● **Problems and tasks**:
A) List all the countries and regions named in the “Rare Exports” review below, leaving out adjectives formed from place names.
B) Decide whether each statement agrees with the “Rare Exports” review, answering yes or no and quoting the deciding words: (i) the film is based on internet shorts; (ii) the ancient Santa in the ice is dead; (iii) the film contains a great deal of gore.

Monday, December 11, 2017
Christmas 2017: December 10
Rare Exports: A Christmas Tale (2010)
2010 was, it seems, the year of European horror movies that put dark twists on characters more-or-less analogous to Santa Claus. The year brought us both Holland's “Saint” and Finland's “Rare Exports: A Christmas Tale.” Based on a series of popular internet shorts, about a company that captures and exports wild Santas in Finland, the film was the more critically admired of the two. Which was in contrast to the public perception. Seemed like a lot of fans felt this killer Santa Claus movie didn't deliver. Yet, ultimately, comparing the two films is as pointless as comparing the countries that birthed them. While “Saint” is a slasher flick, “Rare Exports” is a moodier exercise.
Far off in Lapland, a British team of excavator has uncovered something unusual deep within the ice. The team leader believes it to be the burial mound of Santa Claus. But this ancient Santa is not the giving, benevolent figure we know. This Santa is a giant, horned figure that devours children. Frozen in a block of ice but still alive, a group of elves – which also resemble the archetypal Claus – appear to free their master. They begin to kidnap children and radiators, melting the ice. A group of local reindeer farmer and butchers, along with their especially brave children, are tasked with preventing the dreaded Claus' return.
So “Rare Exports” is not a horror movie packed full of shocks and scares. In fact, it often bends towards an odd sense of humor. The elves are nude in their natural states. This leads to bizarre images, like a herd of naked and bearded men trampling through the Finnish snow. Yet there's something ominous about the film turning a figure of holiday cheer into something more sinister. These elves are otherworldly, starring blankly with wide eyes. They have a naturally predatory attitude towards children, watching them with hungry expressions. There's little gore in the film but when the elves attack, they are swift, burying axes in scalps and throwing decapitated heads into the snow.

● **Source information**:
Calculated properties

formula, symmetry, system, functional, Mo–H–F bond angle [°]
2H-MoS2, P63/mmc, "F on S's site next to interstitial H, 2H polytype, at the measured lattice, charge 0, Cs symmetry, atom: the defect's H, with 1 Mo and 1 F as neighbours", r2SCAN meta-GGA, 137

1. orthorhombic ZrNiSi₂ (Pmn2₁): PET-OMat-S (machine-learned potential) bulk modulus 139 GPa
2. cubic ordered Al₀.₂₅In₀.₇₅N (P4̄3m): PET-OMat-S (machine-learned potential) bulk modulus 135 GPa
3. monoclinic ordered Zn₀.₇₅Cd₀.₂₅Te₀.₂₅Se₀.₅S₀.₂₅ (Cm): PET-OMAD-S (machine-learned potential) bulk modulus 58 GPa
4. rhombohedral CoIrNi₂Si₈ (R3̄m): r2SCAN bulk modulus 178 GPa
5. triclinic ordered Ga₂Se₁.₅S₁.₅ (P1): PET-MAD-S 1.6+D3(BJ) (machine-learned potential) bulk modulus 41 GPa
6. CoNiGeSi (P4mm): PET-OMat-S (machine-learned potential) bulk modulus 164 GPa
7. SrCaPBr (P4/mmm): PBEsol bulk modulus 44 GPa
8. trigonal GaAl₅N₆ (P31m): PBEsol bulk modulus 200 GPa
9. monoclinic Li₁₀PNCl₄ (Pm): MACE-MPA-0 (machine-learned potential) bulk modulus 29 GPa
10. orthorhombic Nb₃CN₂ (Immm): PET-OMat-S (machine-learned potential) bulk modulus 277 GPa
11. trigonal Sn₂GeSeTe₂ (P3m1): PET-MAD-S 1.6 (machine-learned potential) bulk modulus 28 GPa
12. Cu (Fm-3m): MEAM (force field) bulk modulus 142 GPa [observed: bulk modulus 140 GPa (293 K, soft)]
13. monoclinic ordered Be₂Zn₃Se₁.₅S₀.₅Te₃ (Pm): PET-MAD-S 1.6 (machine-learned potential) bulk modulus 55 GPa
14. triclinic RbAgIn₂Br₈ (P1̄): PET-OMat-S+D3(BJ) (machine-learned potential) bulk modulus 23 GPa
15. monoclinic ordered Sc₀.₁₂₅In₀.₁₂₅Al₀.₇₅N (Cm): PET-MAD-S 1.6 (machine-learned potential) bulk modulus 178 GPa
16. monoclinic YScAlN₃ (C2/c): PET-OMat-S (machine-learned potential) bulk modulus 180 GPa
17. monoclinic ordered GaP₀.₅Sb₀.₅ (C2): r2SCAN bulk modulus 67 GPa
18. trigonal FePtNi (P3m1): EAM (force field) bulk modulus 170 GPa
19. Ga5N4As (Cm): PET-MAD-S 1.6 (machine-learned potential) bulk modulus 149 GPa
20. zinc-blende GaSb (F-43m): PBE bulk modulus 45 GPa [observed: bulk modulus 57 GPa]
21. cubic Co₄AlFe₃ (Im3̄m): PBE bulk modulus 185 GPa
22. trigonal In₆PAs₃Sb₂ (P3m1): PET-OMat-S (machine-learned potential) bulk modulus 52 GPa
23. trigonal Al₅InN₆ (P31m): MACE-MPA-0 (machine-learned potential) bulk modulus 176 GPa
24. tetragonal LaGe₂NbO₈ (I4̄m2): MACE-MPA-0 (machine-learned potential) bulk modulus 156 GPa
25. CoCu3 (Pm-3m): MACE-MPA-0 (machine-learned potential) bulk modulus 141 GPa
26. Mg4SnGeSi2N8 (P1): PET-MAD-S 1.6 (machine-learned potential) bulk modulus 156 GPa
27. Hf2ZrCN (R3m): PET-OMat-S (machine-learned potential) bulk modulus 171 GPa
28. monoclinic In₆Te₅S (Cm): SevenNet-l3i5+D3(BJ) (machine-learned potential) bulk modulus 25 GPa
29. CuAu-ordered AgInSe₂ (P4̄m2): PBEsol bulk modulus 54 GPa [observed: AgInSe2 (chalcopyrite, I-42d): bulk modulus 42 GPa]
30. Sn2SiGeO8 (Pmmm): SevenNet-0 (machine-learned potential) bulk modulus 205 GPa
31. tetragonal CoPtPdNi (P4mm): EAM (force field) bulk modulus 196 GPa
32. L12 PtAu3 (Pm-3m): r2SCAN bulk modulus 179 GPa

Crystal & Space group & Method & Surface energy σ [J/m^2] \\
\hline
Ga₄GeO₄(301) surface & No. 82 & DFT (r2SCAN) & 0.6 \\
We ran r²SCAN on Sr6AgAu2N in P21/c, No. 14 and found that its resistivity–mean free path product along the worst axis is 72.3 ×10⁻¹⁶ Ω m².
We ran r²SCAN on Co6AuP4 in P-6m2 and found that its resistivity–mean free path product along the worst axis is 38.8 ×10⁻¹⁶ Ω m².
Task: estimate the RPBE + transition-state theory with r²SCAN vibrations result for the Ca-site vacancy at the Ca/Si-terminated surface of the CrB-type CaSi(001) slab (unreconstructed) (remark: the same calculation in r2SCAN missed its lab check on pure metals' adatoms; its lowest form is Si vacancy plus Si on Ca's site; may not be converged with the cell's size; this ideal face wouldn't be stable in equilibrium).
Answer: log₁₀ δD (surface mass transport, cm³/s, 100 °C, along [100], stoichiometric) -41.3, log₁₀ δD (surface mass transport, cm³/s, 300 °C, along [100], stoichiometric) -30.1 and log₁₀ δD (surface mass transport, cm³/s, 400 °C, along [100], stoichiometric) -27.0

- reduced-density amorphous InGaZnO4 (ρ = 5.53 g cm⁻³), Ga atom (neighbours O at 1.90, 1.93, 1.93 and 1.98 Å; H at 1.68 Å; nearest metal Zn at 3.03 Å; 1.68 Å from the defect) at an O vacancy holding one H (charge -1; as H on metal; the missing O was bonded to 2 In and 1 Ga; nearest metals In at 1.4 Å, In at 2.1 Å, Ga at 2.7 Å, Ga at 3.2 Å and Zn at 3.2 Å): DFT (r2SCAN) (remark: such values missed their lab check; a learned potential made the glass; it may ionize in a larger cell; metals trap two of the electrons, and in HSE06 such forms are almost never as stable as charge +1) C_Q(⁷¹Ga) 12.7 MHz, asymmetry parameter η of the electric field gradient tensor 0.12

Simulation summary

We ran dielectric-dependent PBE0 on amorphous Si0.8Sc0.2O1.63N0.18 on 4H-SiC (remark: a learned potential made the glass) and found that its calculated insulator gap is 7.42 eV.
We ran dielectric-dependent PBE0 on a film of Y0.6Ge0.4O1.7 on 4H-SiC (remark: a learned potential made the glass) and found that its calculated insulator gap is 5.76 eV.
When amorphous La0.6Al0.4O1.5 on 4H-SiC is calculated with dielectric-dependent PBE0 (remark: a learned potential made the glass), the calculated insulator gap is 5.97 eV.
When a film of Ta2O5 on GaN is calculated with dielectric-dependent PBE0 (remark: a learned potential made the glass), the calculated insulator gap is 5.68 eV.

Simulation summary

Zn3Al (P4/mmm) by DFT (r2SCAN) → ΔH_f 0.0 eV atom⁻¹
Au8AlGe2 (No. 71) by DFT (r2SCAN) → ΔH_f 0.0 eV atom⁻¹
{"formula": "ZnGaPS", "sg": "R3m", "case": "temperature: 300, grain: 20", "xc": "DFT-r2SCAN", "lattice thermal conductivity along c at 300 K by the Boltzmann equation in r2SCAN [W/(m K)]": 33.10}
{"formula": "AsCsIn₂Sb", "sg": "Pmmn, #59", "xc": "r2SCAN+rVV10", "magnetic moment [μB per atom]": 0.0}
{"formula": "Mg₃SrZn₂", "sg": "P6/mmm, #191", "xc": "r2SCAN, from the optical spectrum", "plasma energy of the free electrons [eV]": 5.57}
{"formula": "Ho2BeAl2B7", "sg": "Amm2", "xc": "phonons alone in r2SCAN, at 300 K", "mean free path of electrons at 300 K in r2SCAN [nm]": 18.7}
{"formula": "AuK₄O(061) surface", "sg": "Cmcm, #63", "xc": "r2SCAN+rVV10", "remark": "perhaps lowered by a distortion", "surface energy [J/m²]": 0.2}
{"formula": "I₂Sc₄Te₃", "sg": "P3̄m1, #164", "xc": "vdW-DF-cx", "density [g/cm³]": 5.48, "energy above competing phases [meV/atom]": 34, "states at Fermi level [per eV per atom]": 0.61}
{"formula": "CuInSTe", "sg": "I2₁2₁2₁, #24", "xc": "r2SCAN+rVV10", "formation energy [eV per atom]": -0.4}
{"formula": "BaCu₂O₄", "sg": "Cmmm, #65", "case": "temperature: 300", "xc": "DFT-HSE06", "lattice thermal conductivity along c at 300 K by the Boltzmann equation in HSE06 [W/(m K)]": 5.09}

● **Responses by item number**:
A) Holland, Finland, Lapland.

B)
(i) Yes: “Based on a series of popular internet shorts”.
(ii) No: “Frozen in a block of ice but still alive”.
(iii) No: “There's little gore in the film”.